The strong Japanese labour market, significant progress on wages, and accelerating core inflation, have helped push two-year JGB yields up to 0.62%. In a recent interview, Governor Ueda noted that the “staff estimate of [the] natural rate of interest… is ranging between around negative 1% and positive 0.5%.” With Japan’s real natural rate of interest likely to be at the upper end of this range, monetary policy remains too accommodative. The BoJ may once again surprise markets, with more rate hikes in 2025 than expected.
Wage gains are becoming entrenched. Rengo said last week that it will demand a pay increase of 6% or more for small and midsize companies in the shuntō annual spring wage negotiations next year. Prime Minister Shigeru Ishiba is piling pressure on companies to realize “significant salary hikes”. Japan’s average minimum hourly wage was lifted to 1,055 yen in October, a 5.1% y/y increase. But Prime Minister Ishiba has set a more ambitious target of raising the minimum wage to 1,500 yen by the end of the 2020s, which would require increases averaging 7.4% per year for five years straight.

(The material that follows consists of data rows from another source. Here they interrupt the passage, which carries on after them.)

tausonite (SrTiO3)
functional: PW91
theoretical widest gap near the Fermi level: 1.795 eV
theoretical gap between filled and empty levels: 1.795 eV
expt.: band gap 3.2 eV (cubic perovskite)

ordered Sn0.25Si0.75 (space group R3m, no. 160), Si-site Ge (next to 3 Si and 1 Sn), 1-in-21 replacement
functional: PBE0@PBE
theoretical widest gap near the Fermi level: 1.269 eV
theoretical gap between filled and empty levels: 1.269 eV

Zn6SSe5 (space group P3m1, no. 156), S-site P, 1-in-4 replacement
functional: GGA-PBEsol
theoretical widest gap near the Fermi level: 1.298 eV
theoretical gap between filled and empty levels: 0.000 eV

SnSi4C5 (space group P3m1), neutral Si vacancy (site 1 of 4), 30-atom cell
functional: GGA-PBE
remark: doubtful: the moment doesn't fit the electron count, so bands are partly filled on this k-mesh
theoretical widest gap near the Fermi level: 0.642 eV
theoretical gap between filled and empty levels: 0.000 eV

NaNbO3 (space group R3c)
functional: LDA
theoretical widest gap near the Fermi level: 2.703 eV
theoretical gap between filled and empty levels: 2.703 eV
expt.: NaNbO3 (orthorhombic perovskite, Pbcm): band gap 3.45 eV

aluminum oxide Al2O3 (space group R3m, no. 160), at a (0001) biaxial strain of -2%
functional: HSE06@PBE
theoretical widest gap near the Fermi level: 6.127 eV
theoretical gap between filled and empty levels: 6.127 eV
expt.: unstrained Al2O3 (α, R-3c): band gap 8.8 eV (300 K)

GeSb2Se4, neutral antisite Ge on the Sb sublattice (site 2 of 2) in a sheet, 28-atom host supercell
functional: vdW-DF2
theoretical widest gap near the Fermi level: 0.543 eV
theoretical gap between filled and empty levels: 0.000 eV

rhombohedral perovskite BiAlO3
functional: HSE
theoretical widest gap near the Fermi level: 3.907 eV
theoretical gap between filled and empty levels: 3.907 eV

ordered Sn0.5Si0.5O2 (space group P2_1, no. 4), neutral antisite Sn on the Si sublattice, 24-atom host supercell
functional: HSE06@PBE
theoretical widest gap near the Fermi level: 4.058 eV
theoretical gap between filled and empty levels: 4.058 eV

HfSn2S4Se2 (space group P3m1, no. 156), neutral Se vacancy (next to 3 Sn), 36-atom host supercell
functional: PBE+D3(BJ)
theoretical widest gap near the Fermi level: 0.331 eV
theoretical gap between filled and empty levels: 0.331 eV

scheelite-type HfGeO4, Ge-site In, 1-in-4 replacement
functional: GGA-PBE
theoretical widest gap near the Fermi level: 3.737 eV
theoretical gap between filled and empty levels: 0.000 eV

lithium tantalum niobium oxide Li2TaNbO6 (space group R3, no. 146), Ta-site Hf, 1-in-4 replacement
functional: LDA+U
theoretical widest gap near the Fermi level: 3.276 eV
theoretical gap between filled and empty levels: 0.000 eV

ordered Ge0.25Si0.75O2 (space group Cmmm, no. 65)
functional: mBJ
theoretical widest gap near the Fermi level: 5.603 eV
theoretical gap between filled and empty levels: 5.603 eV

Hf3Zr3N4O6 (space group Cm, no. 8)
functional: HSE
theoretical widest gap near the Fermi level: 4.085 eV
theoretical gap between filled and empty levels: 4.085 eV

rhombohedral LaAlO3 (space group R-3c, no. 167), O-site N, 16.7% N doping
functional: LDA
remark: doubtful: the cells may differ in a second way, such as a distortion that only some of them made, so their differences needn't come from the stated change
theoretical widest gap near the Fermi level: 2.007 eV
expt.: undoped LaAlO3 (R-3c): band gap 5.6 eV (single crystal, optical measurement)

AlIn3SbAs3 (space group R3m), neutral Sb-on-Al antisite, 32-atom cell
functional: HSE06@PBE
theoretical widest gap near the Fermi level: 0.572 eV
theoretical gap between filled and empty levels: 0.572 eV

strontium hydride SrH2 (space group Fm-3m, no. 225), neutral Sr vacancy, 24-atom host supercell
functional: HSE
theoretical widest gap near the Fermi level: 1.884 eV
theoretical gap between filled and empty levels: 0.000 eV

ordered BiBr0.5I2.5 (space group Cm, no. 8)
functional: HSE06@PBE
theoretical widest gap near the Fermi level: 3.127 eV
theoretical gap between filled and empty levels: 3.127 eV

In2AlGaO6 (space group R3), Zn substituting for In (site 2 of 2), 12.5% Zn
functional: GGA-PBEsol
theoretical widest gap near the Fermi level: 2.147 eV
theoretical gap between filled and empty levels: 0.000 eV

MgCd2ZnO4 (space group Pm)
functional: HSE06@PBE
theoretical widest gap near the Fermi level: 2.000 eV
theoretical gap between filled and empty levels: 2.000 eV

zinc-blende GaP (space group F-43m, no. 216)
functional: r²SCAN
theoretical widest gap near the Fermi level: 1.992 eV
theoretical gap between filled and empty levels: 1.992 eV
expt.: band gap 2.27 eV (zincblende, 300 K)

zinc oxide ZnO (space group F-43m, no. 216), neutral Zn vacancy, 32-atom host supercell
functional: PW91
theoretical widest gap near the Fermi level: 1.038 eV
theoretical gap between filled and empty levels: 0.000 eV
expt.: undoped ZnO (zinc blende, F-43m): band gap 3.27 eV

Cd2ZnS2Se (space group P3m1, no. 156), Zn-site Au, 1-in-4 replacement
functional: HSE03
theoretical widest gap near the Fermi level: 1.297 eV
theoretical gap between filled and empty levels: 0.000 eV

Sn2PtS5Se (space group P3m1, no. 156), Pt-site Cr, 1-in-4 replacement
functional: r²SCAN
theoretical widest gap near the Fermi level: 0.403 eV
theoretical gap between filled and empty levels: 0.000 eV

Tokyo non-perishable food CPI inflation quickened to 4.00% in November, led by a 62.8% y/y surge in rice prices. Japan has emerged from its hottest summer to its biggest rice shortage in 30 years. With Japanese households spending an increasing share of their income on food, the recent acceleration in food inflation may have a stronger, more lasting impact on inflation expectations. Climate change, and the occurrence of more frequent, negative supply shocks, will mean more central banks, and governments, will be forced to pay closer attention to food price inflation in the coming years.